From release 8 onwards, the problem is solved because it became possible to prescribe the order in which the delimited text data was gathered from the server. The data-manager could define the sequence of the data, irrespective of the sequence of the questionnaire. Now, the data could be grouped by variable formats, placing the text boxes at the end of the sequence.
Missing values
The Table shows that the QMS assigns system missing values to three categories of questions that generate no data. Per release the data-manager assigns user-missing values to some initial system missings.
System missings in the stored txt data
|
Questions with initial system missings |
|
Questions that are not shown to the respondents, because they are switched off for the country, for the category or because it is a short questionnaire |
|
Questions that are not shown to the respondents, because of the routing |
|
Questions that are shown to the respondents, but they have not ticked a response |
The full list of user missing values is shown in the Table.
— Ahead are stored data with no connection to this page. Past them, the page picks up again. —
Properties predicted by machine learning for possibly hypothetical materials (not calculations):

1. tetragonal K2NbSbN4 (I-4, #82): ML-r2SCAN cohesive energy (E_coh) 4.24 eV/atom
2. Sc6Sb2S (P21/c): ML-r2SCAN imaginary part of the interband dielectric function at 2 eV 12.0
3. Sb2Te(0001) [P-3m1]/LaSF(001) [P4/nmm] stack, fit 2: ML-r2SCAN+rVV10 interface dipole (ID) -0.32 eV
4. orthorhombic LaZnCu4 (Pmn2_1, #31): ML-r2SCAN spectral reflectance R(λ) at 550 nm 58.9 %
5. Pd6InBa (P4/mmm): ML-r2SCAN Fermi-level density of states 0.68 per eV per atom
6. Mg3Zr3Ti10As12N2 (C2/m): ML-r2SCAN B/G 1.62
7. tetragonal Ti3Pd4Sb4 (I-42m, #121): ML-r2SCAN shifted to the HSE06 gap RI (long-wavelength limit) 4.38
8. K3BiSb2O6 (P-3m1): ML-r2SCAN ΔHf (incl. SOC) -1.59 eV/atom
9. orthorhombic GaAlS3 (Cmc2_1, #36): ML-r2SCAN+rVV10 phonon contribution to the Helmholtz free energy (T = 50 K) 46.8 meV per atom
10. tetragonal Sc2WGe2 (P4/mbm, #127): ML-r2SCAN elastic tensor component C44 104.4 GPa
11. tetragonal Ca2FeO3I (P4/nmm, #129): ML-r2SCAN+U estimated direct-gap volume deformation potential aV -1.33 eV
12. tetragonal Ag2HfP2O6 (P-4, #81): ML-r2SCAN shifted to the HSE06 gap Abbe number (νd) 18.5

Within ML-DFT-r2SCAN, In and Ga on each other's sites in ScIn2GaP4 (P-1) (charge: 0) is found to have a formation energy of a pair of neighbouring anti-site defects of -0.2 eV.
Within ML-DFT-r2SCAN, the Ga–Ni antisite pair in Ni₁₅Zn₄Ga (P4/mmm) (charge: 0) is found to have a formation energy of a pair of neighbouring anti-site defects of 0.1 eV.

Properties predicted by machine learning for known or invented materials:

With ML-r2SCAN+rVV10, we obtain for a film of YCuS$_2$ (100) on InSe (0001) [P-6m2] a d$_{min}$ (film–substrate) of 3.28 Å.
Calculations on Im-3m Na(100) on P-3m1 Sb2Te(0001) with ML-r2SCAN+rVV10 yield a d$_{min}$ (film–substrate) of 3.02 Å.
With ML-r2SCAN+rVV10, we obtain for a film of ScAl$_3$ (100) on Cu (111), fit 3 a d$_{min}$ (film–substrate) of 2.39 Å.
With ML-r2SCAN+rVV10, we obtain for a film of tetragonal PbTiO$_3$ (210) on KBr (110), fit 2 a d$_{min}$ (film–substrate) of 2.56 Å.
With ML-r2SCAN+rVV10, we obtain for P63/mmc SrIn2P2(0001) on P63/mmc InSe(0001) a d$_{min}$ (film–substrate) of 2.86 Å.
With ML-r2SCAN+rVV10, we obtain for a film of NiSi (001) on Ti (10-11) a d$_{min}$ (film–substrate) of 2.43 Å.
With ML-r2SCAN+rVV10, we obtain for P63/mmc NiSb(0001) on P63mc CdS(10-10) a d$_{min}$ (film–substrate) of 2.17 Å.
Calculations on a film of LaTe (100) on CaMg$_2$As$_2$ (0001) with ML-r2SCAN+rVV10 yield a d$_{min}$ (film–substrate) of 2.86 Å.
Calculations on Fm-3m CrN(100) on P63/mmc YCuO2(11-20) with ML-r2SCAN+rVV10 yield a d$_{min}$ (film–substrate) of 2.04 Å.
With ML-r2SCAN+rVV10, we obtain for a film of TaO$_2$ (110) on AlSb (110) a d$_{min}$ (film–substrate) of 1.80 Å.
Calculations on a film of tetragonal MoO$_2$ (100) on YN (100) with ML-r2SCAN+rVV10 yield a d$_{min}$ (film–substrate) of 2.45 Å.
With ML-r2SCAN+rVV10, we obtain for a film of CoAl$_2$O$_4$ (110) on KMgF$_3$ (110) a d$_{min}$ (film–substrate) of 1.81 Å.
With ML-r2SCAN+rVV10, we obtain for Cu2ZnGeS4(110) on SnSe(010) [Cmcm], fit 2 a d$_{min}$ (film–substrate) of 2.45 Å.
With ML-r2SCAN+rVV10, we obtain for Pnma NiGe(001) on Fm-3m CsF(100) a d$_{min}$ (film–substrate) of 1.93 Å.
With ML-r2SCAN+rVV10, we obtain for a film of BeO (10-10) on CaHBr (001) a d$_{min}$ (film–substrate) of 3.07 Å.
With ML-r2SCAN+rVV10, we obtain for a film of Lu (10-10) on Si (100), fit 2 a d$_{min}$ (film–substrate) of 2.69 Å.
Calculations on P6/mmm YB2(11-20) on Fm-3m Cu(111) with ML-r2SCAN+rVV10 yield a d$_{min}$ (film–substrate) of 2.08 Å.
With ML-r2SCAN+rVV10, we obtain for a film of SnO$_2$ (110) on BeSiN$_2$ (010) a d$_{min}$ (film–substrate) of 1.63 Å.
With ML-r2SCAN+rVV10, we obtain for a film of Ti$_3$SiC$_2$ (0001) on MgGeN$_2$ (100) a d$_{min}$ (film–substrate) of 2.02 Å.
Calculations on a film of Ca$_4$P$_2$O (001) on monoclinic BiVO$_4$ (010) with ML-r2SCAN+rVV10 yield a d$_{min}$ (film–substrate) of 2.29 Å.
Calculations on a film of Cr$_3$C$_2$ (001) on AlP (100) with ML-r2SCAN+rVV10 yield a d$_{min}$ (film–substrate) of 2.18 Å.
With ML-r2SCAN+rVV10, we obtain for a film of InGaO$_3$ (0001) on La$_2$SiO$_5$ (100) a d$_{min}$ (film–substrate) of 1.88 Å.
Calculations on a film of bcc W (110) on ScAl$_3$ (111) with ML-r2SCAN+rVV10 yield a d$_{min}$ (film–substrate) of 2.61 Å.
Calculations on a film of ZrSi (001) on BaAu$_2$O$_4$ (112) with ML-r2SCAN+rVV10 yield a d$_{min}$ (film–substrate) of 1.69 Å.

In the QMS, all response categories 'Not applicable' and 'I don't know' are assigned value -8 respectively -7. Out-of-range values were initially recoded system missing, but since release 8, they are coded -3. Since January 2007, the questionnaire has randomized items. If an item in the item pool is not shown to the respondent because of the randomization, the variable has the value -6.
Missing values in the dataset
|
Value |
Label |
|
-9 |
User missing |
|
-8 |
Not applicable |
|
-7 |
I don't know |
|
-6 |
Not asked (random item) |
|
-3 |
Out of range |
|
-1 |
Not asked (skipped) |
Data cleaning
For every release, a series of cross-tabulations of almost all variables by country by release are run, whereby all missing values are set to values. Here, unexpected variations across releases and across countries are checked. In addition, when all missing values are set to missing values again, averages are checked across releases and across values. Unexpected averages are given a closer look, by a cross tabulation of the variable across survey weeks in the release. It may very well be the case that for technical or other reasons there was no data-intake in a week.